Inquiring about the potential issues of score and map position offsets caused by the camera position not being at the center of the BEV.

Question

Closed this issue a month ago · 1 comments

Hello, this is a very practical piece of work. I have some questions regarding the source code that I would like to consult:

In conv2d_fft_batchwise, the kernel_padded is padded in the bottom-right corner to match the signal size. I am somewhat unclear on why the padding is done in the bottom-right corner.
My understanding is that conv2d_fft_batchwise is for acceleration, and it actually corresponds to convolution in the time domain. The convolution results obtain a score that represents the similarity between the center of the kernel and each position on the map.

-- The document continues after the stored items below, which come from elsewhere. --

Estimated by a model fitted to DFT

## TiO2 (P42/mnm), phosphorus hopping via vacancies, rutile, on O's site, paired with a vacancy of O, charge +1
ML-predicted HSE06 results
migration barrier: 1.75 eV

## silicon, interstitial C directly beside the P_Si substitutional defect
ML-HSE06 results
binding energy (positive if they attract) (P_Si(+1) + C_i(-1) + e⁻ → P_Si–C_i(-1)): 1.11 eV

## alpha-quartz GeO2 (P3121), nearest-neighbor pair of substitutional Sb on the Ge sublattice and a Ga atom occupying an O site
ML-predicted HSE06 results
binding energy for all-neutral constituents: 2.93 eV

## monoclinic ZrO2, Ba replacing a Zr atom paired with Ta in place of one Zr atom
ML-predicted HSE06 results
remark: shallow levels aren't counted
position of the -1/-2 level above the VBM: 4.94 eV

## wurtzite GaN, Hf on the Ga sublattice next to one Al atom in place of a host Ga atom
surrogate HSE06 results
energy lowering upon pairing, Al_Ga(0) + Hf_Ga(+1) → Al_Ga–Hf_Ga(+1): 0.02 eV

## polar orthorhombic HfO2, nitrogen atom occupying an oxygen site paired with an extra, interstitial cobalt atom
surrogate HSE06 results
remark: shallow levels aren't counted
transition level for +7/+6 relative to the VBM: 0.33 eV

## β-Ga2O3 (C2/m), nearest-neighbor pair of a Ni atom at an interstitial site and a Be atom occupying a Ga site
estimated HSE06 results
remark: shallow levels aren't counted
transition level above valence band (+1/0): 3.16 eV

## Ge, interstitial vanadium adjacent to interstitial beryllium
ML-predicted DFT-HSE06 results
E$_b$ for neutral defects (> 0 is attractive): 1.11 eV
Rough figures, taken from calculations and perturbed at random

[approximate r2SCAN meta-GGA] GeO2 [P4_2/mnm], migration of the C interstitial, rutile, charge state +2: migration barrier (in all three dimensions) = 3.28 eV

Surrogate-model predictions

sapphire (Al2O3), V_O-C_i pair by ML-estimated HSE06 => charge-neutral pair binding energy 2.8 eV
4H-SiC (space group P63mc), Sb replacing a C atom paired with an extra, interstitial H atom by ML-HSE06 => binding energy with the Fermi level at the conduction band's bottom 0.88 eV
diamond-cubic Ge, vacancy left by a missing Ge atom next to F on the Ge sublattice by ML-predicted HSE06 => reaction energy gain for F_Ge(+2) + v_Ge(-1) → F_Ge–v_Ge(+1) 3.04 eV
zinc-blende ZnTe, Ti on Zn's site next to Y on Zn's site by estimated HSE06 => association energy for Ti_Zn(-1) + Y_Zn(+1) → Ti_Zn–Y_Zn(0) 0.43 eV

Estimated by a model fitted to DFT

Q: What does ML-HSE06 give for an interstitial Li atom and a vacant W site side by side in 2H-WSe2 (remark: shallow levels aren't counted)?
A: The -1/-2 charge-state transition energy above the VBM is 0.88 eV.

Task: estimate the ML-predicted HSE06 result for the first-neighbour pair formed by N occupying one O site and a single S atom replacing O in rutile SnO2 in P42/mnm (remark: shallow levels aren't counted).
Answer: transition level for +5/+4 relative to the VBM 0.12 eV

Q: What does ML-estimated HSE06 give for substitutional bromine on the tellurium sublattice beside a barium atom occupying a cadmium site in zinc-blende CdTe in F-43m?
A: The binding energy, neutral complex from neutral partners is 0.35 eV.

Q: What does ML-predicted HSE06 give for the Be_Ga-Mg_Zn pair in InGaZnO4 in P2/m (an ordered alloy)?
A: The binding energy for Be_Ga(-1) + Mg_Zn(0) → Be_Ga–Mg_Zn(-1) is 0.04 eV.

Q: What does ML-predicted HSE06 give for N interstitial in charge state +3 in SiC in F-43m (3C)?
A: The migration enthalpy is 2.9 eV.

Task: estimate the estimated HSE06 result for Be on the Hf sublattice and Ca on the Hf sublattice on neighbouring sites in monoclinic HfO2.
Answer: reaction energy gain for Be_Hf(-1) + Ca_Hf(0) → Be_Hf–Ca_Hf(-1) 1.77 eV

Task: estimate the ML-predicted HSE06 result for the Si_Al-Sn_Al complex in rhombohedral LaAlO3.
Answer: neutral complex dissociation energy 0.16 eV

Task: estimate the estimated r2SCAN result for diffusing Cl interstitials [+3] in hafnon, HfSiO4.
Answer: energy barrier for diffusion (excluding formation) 0.86 eV

Q: What does ML-HSE06 give for the 1NN complex of substitutional Cl on the O site with the Ni_i defect in monoclinic ZrO2 in P21/c?
A: The binding energy of the +2 complex is 0.05 eV.

Task: estimate the estimated HSE06 result for the Al_Ga-Ga_As pair in zinc-blende GaAs in F-43m.
Answer: equilibrium binding energy at the valence band's top 0.18 eV

Q: What does ML-predicted HSE06 give for Pt in interstitial configuration in charge state +2 in Si3N4 in P63/m (β-phase)?
A: The long-range migration barrier is 0.72 eV.

Task: estimate the ML-estimated HSE06 result for one F atom in an interstitial position directly beside a single Sr atom replacing W in 2H-WS2 in P63/mmc (remark: shallow levels aren't counted).
Answer: ε(-2/-3) − E_V 1.29 eV

Task: estimate the ML-predicted HSE06 result for a Cl_i interstitial paired with a Co_i interstitial in zinc-blende ZnS (remark: shallow levels aren't counted).
Answer: E(+2/+1) − E_VBM 0.36 eV

Task: estimate the ML-predicted HSE06 result for a single In atom replacing Ti and one Zn atom in place of a host Ti atom on neighbouring sites in anatase TiO2.
Answer: pair binding energy (In_Ti(0) + Zn_Ti(0) → In_Ti–Zn_Ti(0)) 0.52 eV

Task: estimate the surrogate HSE06 result for the B_Ge-N_i complex in alpha-quartz GeO2 (remark: shallow levels aren't counted).
Answer: -1/-2 level relative to the VBM 4.75 eV

Task: estimate the estimated HSE06 result for the B_Si-P_O complex in Si2N2O in Cmc21.
Answer: neutral complex dissociation energy 2.23 eV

Surrogate-model predictions

crystal, theory, work of separation per unit area [J/m^2]
Ar (110) with a Ba3SiO5 (112) overlayer, ML-estimated r²SCAN+rVV10, 0.2
Pm-3m NiAl(111) on P4132 Nb3Al2C(110), ML-estimated r²SCAN+rVV10, 4
Bi2Se3 (0001) with a Li2S (111) overlayer, ML-estimated r²SCAN+rVV10, 0.3
BeO (10-10) with a BaSe3 (100) overlayer, ML-estimated r²SCAN+rVV10, 0.5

These calculated values have been blurred a little, so none is exact

- 2H-MoS2, C on the S site beside C on the S site: approximate HSE06 binding energy (positive if they attract) (C_S(-1) + C_S(0) → C_S–C_S(-1)) 0.73 eV
- monoclinic HfO2 (P21/c), nearest-neighbor pair of an O interstitial and a H_i interstitial: approximate HSE06 position of the +2/+1 level above the VBM 0.63 eV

Machine-learning estimates, not calculations

When Ti on Ga's site next to a vacancy of As in zinc-blende GaAs [F-43m] is calculated with ML-estimated HSE06 (remark: shallow levels aren't counted), the charge-state transition level (0/1-) under the CBM is 0.52 eV. When the O$_{i}$-Li$_{i}$ complex in α-quartz silica is calculated with surrogate HSE06 (remark: shallow levels aren't counted), the charge-state transition level (0/1-) under the CBM is 4.6 eV. When the Ti$_{Si}$-Ge$_{C}$ complex in 4H-silicon carbide is calculated with ML-HSE06 (remark: shallow levels aren't counted), the charge-state transition level (0/1-) under the CBM is 0.11 eV. When the Mg$_{Mo}$-B$_{Mo}$ complex in 2H-molybdenum disulphide [#194] is calculated with ML-predicted HSE06 (remark: shallow levels aren't counted), the charge-state transition level (0/1-) under the CBM is 1.11 eV. When the Si$_{In}$-Ga$_{P}$ complex in zinc-blende indium phosphide [#216] is calculated with estimated HSE06 (remark: shallow levels aren't counted), the charge-state transition level (1+/0) under the CBM is 0.79 eV. We ran surrogate HSE06 on the Cu$_{i}$-H$_{C}$ complex in cubic carbon (C) [#227] (remark: shallow levels aren't counted) and found that its charge-state transition level (0/2-) under the CBM is 2.33 eV. We ran estimated HSE06 on Li on Hf's site next to a vacancy of Hf in monoclinic HfO2 [P21/c] (remark: shallow levels aren't counted) and found that its charge-state transition level (3-/4-) under the CBM is 3.14 eV. When the Sn$_{Si}$-C$_{N}$ complex in beta-silicon nitride [#176] is calculated with estimated HSE06 (remark: shallow levels aren't counted), the charge-state transition level (0/1-) under the CBM is 3.72 eV. When the P$_{O}$-N$_{O}$ complex in monoclinic ordered Hf$_{0.5}$Zr$_{0.5}$O$_{2}$ [#7] (an ordered alloy) is calculated with surrogate HSE06 (remark: shallow levels aren't counted), the charge-state transition level (8+/6+) under the CBM is 4.77 eV. We ran surrogate HSE06 on Ba on In's site next to interstitial F in bixbyite In2O3 [Ia-3] (remark: shallow levels aren't counted) and found that its charge-state transition level (1-/2-) under the CBM is 1.18 eV. When the V$_{O}$-Li$_{Y}$ complex in C-type yttria is calculated with ML-estimated HSE06 (remark: shallow levels aren't counted), the charge-state transition level (0/1-) under the CBM is 1.64 eV. We ran ML-predicted HSE06 on the Li$_{i}$-V$_{O}$ complex in baddeleyite (zirconium dioxide) (remark: shallow levels aren't counted) and found that its charge-state transition level (3+/1+) under the CBM is 1.76 eV.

Estimated by a model fitted to DFT

At the estimated r²SCAN+rVV10 level, P4/nmm ZrSiSe(001) on Pm-3m LaMg(110) shows a work of separation per unit area of 1.42 J/m2.
According to estimated r²SCAN+rVV10, Pm-3m Fe4N(111) on Cmc21 Si2N2O(110) (remark: this method failed a lab check: work of separation) has a work of separation per unit area of 2.61 J/m2.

Estimates for ideal, clean interfaces

[surrogate r²SCAN+rVV10] CaCd₂P₂(0001) (P-3m1) grown on ThCl₄(100) (I4₁/amd): work of separation = 0.24 J/m²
Estimated by a model fitted to DFT

Task: estimate the ML-r²SCAN+rVV10 result for I4/m Nb5Te4(100) on P-3m1 Sb2Te(0001).
Answer: ideal work of separation 0.2 J/m²

Task: estimate the ML-r²SCAN+rVV10 result for BiGaO3 (010) grown on AlGaN2 (100) [wurtzite (11-20)].
Answer: ideal work of separation 1.5 J/m²

Task: estimate the ML-r²SCAN+rVV10 result for TmIn3 (110) grown on CaTe (100) (remark: this method failed a lab check: work of separation).
Answer: ideal work of separation 0.7 J/m²

Task: estimate the ML-r²SCAN+rVV10 result for YB2 (11-20) grown on Sn2S3 (001) (remark: this method failed a lab check: work of separation).
Answer: ideal work of separation 1.8 J/m²

Task: estimate the ML-r²SCAN+rVV10 result for Nb2AlC (0001) grown on Bi2Se3 (0001) (remark: this method failed a lab check: work of separation).
Answer: ideal work of separation 3 J/m²

Task: estimate the ML-r²SCAN+rVV10 result for the ThO2 (110)–Pt (111) interface (remark: this method failed a lab check: a work of adhesion's change between two substrates).
Answer: ideal work of separation 1.3 J/m²

Q: What does ML-r²SCAN+rVV10 give for Be(0001) on Mo2B(101) (CuAl2 structure) (remark: this method has passed no lab check, and failed one on pairs that react)?
A: The ideal work of separation is 4.2 J/m².

Task: estimate the ML-r²SCAN+rVV10 result for CsPbCl3 (100) grown on ZnGa2O4 (100).
Answer: ideal work of separation 1.1 J/m²

Task: estimate the ML-r²SCAN+rVV10 result for HfO2 (001) (Pbca) grown on KCl (100).
Answer: ideal work of separation 0.6 J/m²

Q: What does ML-r²SCAN+rVV10 give for CoSn2 (101) grown on CaSe (100) (remark: this method failed a lab check: work of separation)?
A: The ideal work of separation is 0.4 J/m².

Q: What does ML-r²SCAN+rVV10 give for Ga (001) grown on BaO (100) (remark: this method failed a lab check: work of separation)?
A: The ideal work of separation is 0.8 J/m².

Task: estimate the ML-r²SCAN+rVV10 result for Pnma SrCaSn(001) on Pnma CaTiO3(010).
Answer: ideal work of separation 1.4 J/m²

Machine-learning estimates, not calculations

1. rutile-type IrO2(101) deposited on orthorhombic GeS(100): ML-r²SCAN+rVV10 (remark: this method failed a lab check: work of separation) work of separation 1.2 J/m²
2. α-Al(110) deposited on trigonal Ta2C(01-11): ML-r²SCAN+rVV10 work of separation 3.14 J/m²
3. Cmcm NbB(111) on P21/c Pb2O3(10-2): ML-r²SCAN+rVV10 (remark: this method failed a lab check: work of separation) work of separation 3.3 J/m²
4. hexagonal WC(10-10) deposited on tetragonal Ti2N(210): ML-r²SCAN+rVV10 work of separation 5.21 J/m²
5. D8m V5Si3(110) deposited on cubic ZrN(100): ML-r²SCAN+rVV10 work of separation 3.63 J/m²
6. cubic Y2O3(110) deposited on chalcopyrite CuBS2(101): ML-r²SCAN+rVV10 work of separation 1.23 J/m²
7. rhombohedral Bi(01-12) deposited on cubic PtSn2(110): ML-r²SCAN+rVV10 work of separation 0.93 J/m²
8. delafossite PtCoO2(01-12) deposited on tetragonal FePt(101): ML-r²SCAN+rVV10 work of separation 2.59 J/m²
9. R-3m PtCoO2(01-12) on P63/mmc LaSeF(10-10): ML-r²SCAN+rVV10 (remark: this method failed a lab check: work of separation) work of separation 0.65 J/m²
10. cubic LaRu2(111) deposited on L12 Ni3Si(111): ML-r²SCAN+rVV10 work of separation 2.86 J/m²
11. cubic YMg(110) deposited on cubic ZrIr3(111): ML-r²SCAN+rVV10 work of separation 3.51 J/m²
12. hexagonal NbSi2(10-10) deposited on orthorhombic Ru4Si3(001): ML-r²SCAN+rVV10 work of separation 4.5 J/m²
13. Ni(111)–SrO(110) interface: ML-r²SCAN+rVV10 (remark: this method failed a lab check: a work of adhesion's change between two substrates) work of separation 1.68 J/m²
14. cubic RuAl(111) deposited on orthorhombic IrSi(011): ML-r²SCAN+rVV10 work of separation 4.61 J/m²
15. tetragonal Nb3B2(100) deposited on orthorhombic BaPd(010): ML-r²SCAN+rVV10 work of separation 2.13 J/m²
16. P63/mmc Nb2GaC(10-10) on R-3c Ni3C(10-14): ML-r²SCAN+rVV10 work of separation 2.64 J/m²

However, for the Bird's Eye View (BEV) used as the kernel, the camera position should be at the very bottom center of the BEV, not at the center of the kernel. This indicates that the score does not directly correspond to the map's position but is offset by a translation quantity. This translation becomes more complex when rotating the kernel. The mapping between score and map in the loss and inference does not consider this translation quantity. I wonder if the network is expected to cover this translation through learning, and if so, will this increase the difficulty of learning? Thank you very much.

Answer 1 · 2024-05-15T06:25:17.000Z

In the TemplateSampler, I noticed that the rotation center was set to the very bottom center of the BEV. The code is fine; I misunderstood initially.